Custom Malware Prevented Bangladesh Bank From Detecting Fraudulent Transfers
Researchers at British multinational defense, security and aerospace company BAE Systems believe they have found the pieces of malware used by cybercriminals to steal $81 million from Bangladesh’s central bank earlier this year.
In early February, after gaining access to the Bangladesh Bank’s systems, malicious actors transferred $101 million from the bank’s account at the Federal Reserve Bank of New York to accounts in Sri Lanka and the Philippines. The money sent to Sri Lanka was recovered, but $81 million sent to the Philippines is still missing. The attackers attempted to make fraudulent transactions totaling nearly $1 billion, but the full theft was prevented thanks to security systems and typos in some transfer requests.
The Bangladesh bank reported that it took nearly four days to halt the unauthorized payments due to printer and software problems. It now appears that these issues were caused by a piece of malware designed to target the SWIFT interbank messaging system, which normally tracks transfer requests.

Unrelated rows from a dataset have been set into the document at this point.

First-principles data

Crystal  Case  Functional  Remark  Density of states within about 0.2 eV of the Fermi level [states/eV per atom]
InSb2Te4  2D sheet, bilayer, parallel stacking, Te over Te  DFT-LDA  doubtful  0.528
Calculated properties

When SeO2Cl2 in Fdd2 (pressurized to 8 GPa) is calculated with rev-vdW-DF2, the calculated minimum direct energy gap is 1.851 eV.
We ran r2SCAN+rVV10 on ordered Sn0.5Ge0.5O in Pc (biaxially strained by +0.5% in the (010) plane) and found that its calculated minimum direct energy gap is 2.284 eV.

{"compound": "Nb2Ta3Ru3", "space_group": "No. 166", "method": "DFT-PBE", "lattice constant a [Å]": 6.017, "lattice constant c [Å]": 12.88, "density [g/cm³]": 12.73, "mean distance to the nearest neighbour [Å]": 2.761, "shortest distance from Ta to its first shell of neighbours [Å]": 2.761, "longest distance from Ta to its first shell of neighbours [Å]": 3.009}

Experts from BAE Systems found the malware after someone uploaded samples from Bangladesh. Researchers discovered several components used in the attack and they all appear to have been created by the same actor.
One of the most important pieces of malware, hidden in a file named “evtdiag.exe,” was designed to interact with SWIFT Alliance Access, a messaging interface that allows banks and market infrastructures to connect to the SWIFT platform. According to the vendor, there are more than 2,000 Alliance Access installations worldwide.

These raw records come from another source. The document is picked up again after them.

Calculated properties

- tetragonal zirconium oxysulfide (space group P4/nmm, No. 129): r²SCAN+SOC intrinsic electrical conductivity in the a direction divided by the relaxation time at 600 K 6.7e-05 ×10¹⁸ per Ω m s, intrinsic electrical conductivity in the a direction divided by the relaxation time at 900 K 0.0054 ×10¹⁸ per Ω m s, ratio of c-axis electrical conductivity to relaxation time at 600 K without doping 3e-05 ×10¹⁸ per Ω m s, ratio of c-axis electrical conductivity to relaxation time at 900 K without doping 0.0023 ×10¹⁸ per Ω m s
- BiAuSeS (space group R3m): r²SCAN+SOC (remark: The undoped crystal's own electrons and holes change the coefficient by 10 μV/K or more up to 10¹⁹ per cm³ at 600 K and up to 10²⁰ at 900 K, and the second set's often at heavier doping and lower temperature too. Those values, of which some even have their sign reversed, hang on the gap, and on giving electrons and holes the same relaxation time. r2SCAN usually makes a gap too narrow. HSE06 gives these bands a gap of 0.71 eV) intrinsic electrical conductivity in the a direction divided by the relaxation time at room temperature 0.0023 ×10¹⁸ per Ω m s, intrinsic electrical conductivity in the a direction divided by the relaxation time at 600 K 0.27 ×10¹⁸ per Ω m s, intrinsic electrical conductivity in the a direction divided by the relaxation time at 900 K 1.6 ×10¹⁸ per Ω m s, ratio of c-axis electrical conductivity to relaxation time at room temperature without doping 0.0013 ×10¹⁸ per Ω m s, ratio of c-axis electrical conductivity to relaxation time at 600 K without doping 0.16 ×10¹⁸ per Ω m s, ratio of c-axis electrical conductivity to relaxation time at 900 K without doping 0.98 ×10¹⁸ per Ω m s
- SnTl2O3 (space group Pnma, No. 62): HSE06+SOC intrinsic electrical conductivity in the a direction divided by the relaxation time at 900 K 0.00016 ×10¹⁸ per Ω m s, σ_bb/τ at zero doping and T = 900 K 0.00069 ×10¹⁸ per Ω m s, ratio of c-axis electrical conductivity to relaxation time at 900 K without doping 0.00016 ×10¹⁸ per Ω m s
- Cd5Te4S (space group R3m, No. 160): HSE06+SOC intrinsic electrical conductivity in the a direction divided by the relaxation time at 600 K 0.00072 ×10¹⁸ per Ω m s, intrinsic electrical conductivity in the a direction divided by the relaxation time at 900 K 0.019 ×10¹⁸ per Ω m s
- pavonite (Bi3AgS5): r²SCAN+SOC (remark: The undoped crystal's own electrons and holes change the coefficient by 10 μV/K or more up to 10¹⁹ per cm³ at 600 K and up to 10²⁰ at 900 K, and the second set's often at heavier doping and lower temperature too. Those values, of which some even have their sign reversed, hang on the gap, and on giving electrons and holes the same relaxation time. r2SCAN usually makes a gap too narrow. HSE06 gives these bands a gap of 0.64 eV) σ/τ (no doping, third principal direction, T = 300 K) 0.00060 ×10¹⁸ per Ω m s, σ/τ (no doping, third principal direction, T = 600 K) 0.033 ×10¹⁸ per Ω m s, σ/τ (no doping, third principal direction, T = 900 K) 0.16 ×10¹⁸ per Ω m s
- BaP3 (space group C2/m): HSE06+SOC undoped electrical conductivity over relaxation time along the best-conducting direction at 600 K 0.00021 ×10¹⁸ per Ω m s, undoped electrical conductivity over relaxation time along the best-conducting direction at 900 K 0.016 ×10¹⁸ per Ω m s, second-largest eigenvalue of the σ/τ tensor at zero doping and 600 K 9.3e-05 ×10¹⁸ per Ω m s, second-largest eigenvalue of the σ/τ tensor at zero doping and 900 K 0.0076 ×10¹⁸ per Ω m s, σ/τ (no doping, third principal direction, T = 600 K) 4.9e-05 ×10¹⁸ per Ω m s, σ/τ (no doping, third principal direction, T = 900 K) 0.0041 ×10¹⁸ per Ω m s
- half-Heusler IrHfSb: HSE06+SOC ratio of electrical conductivity to relaxation time at 900 K without doping 0.00038 ×10¹⁸ per Ω m s
- Pd2Ni2TiZr2As4 (space group Pm, No. 6): HSE06+SOC ratio of electrical conductivity to relaxation time at room temperature without doping 18 ×10¹⁸ per Ω m s, ratio of electrical conductivity to relaxation time at 600 K without doping 21 ×10¹⁸ per Ω m s, ratio of electrical conductivity to relaxation time at 900 K without doping 25 ×10¹⁸ per Ω m s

The attackers compromised the Bangladesh Bank’s systems and planted the malware, which enumerates all processes in search for a module called “liboradb.dll.” This module is responsible for starting the SWIFT Alliance Access database, backup and restore functions, and reading database paths from the registry.
If this module is found, the malware overwrites 2 bytes at a specific offset, which results in all validity checks being marked as successful, allowing attackers to execute database transactions.
Once validity checks are bypassed, the malware starts monitoring SWIFT messages. It’s worth noting that the message monitoring functionality was only active until February 6, at 6 AM. The unauthorized transfers took place in the two days prior to this date, which indicates that the malware was specially designed for this heist.
By capturing SWIFT messages, the threat is capable of deleting specific transactions from the database and updating transaction amounts to allow the attackers to cover their tracks.
The confirmation messages generated by the SWIFT system are also sent by the software to a printer. The messages generated for the fraudulent transactions could have alerted bank employees, but the malware used by the attackers ensured that the files prepared for printing were overwritten.
“This malware was written bespoke for attacking a specific victim infrastructure, but the general tools, techniques and procedures used in the attack may allow the gang to strike again,” BAE Systems wrote in a blog post.
SWIFT releases software update
SWIFT has released a software update to protect customers and help them identify potentially suspicious activity.
In a statement published on Monday, SWIFT clarified that the malware discovered by researchers has no impact on its network or core messaging services. The organization noted that the malware can only be deployed if attackers somehow manage to compromise the target’s systems by exploiting security vulnerabilities.
“We have developed a facility to assist customers in enhancing their security and to spot inconsistencies in their local database records,” SWIFT said. “However the key defence against such attack scenarios remains for users to implement appropriate security measures in their local environments to safeguard their systems – in particular those used to access SWIFT – against such potential security threats. Such protections should be implemented by users to prevent the injection of malware into, or any misappropriation of, their interfaces and other core systems.”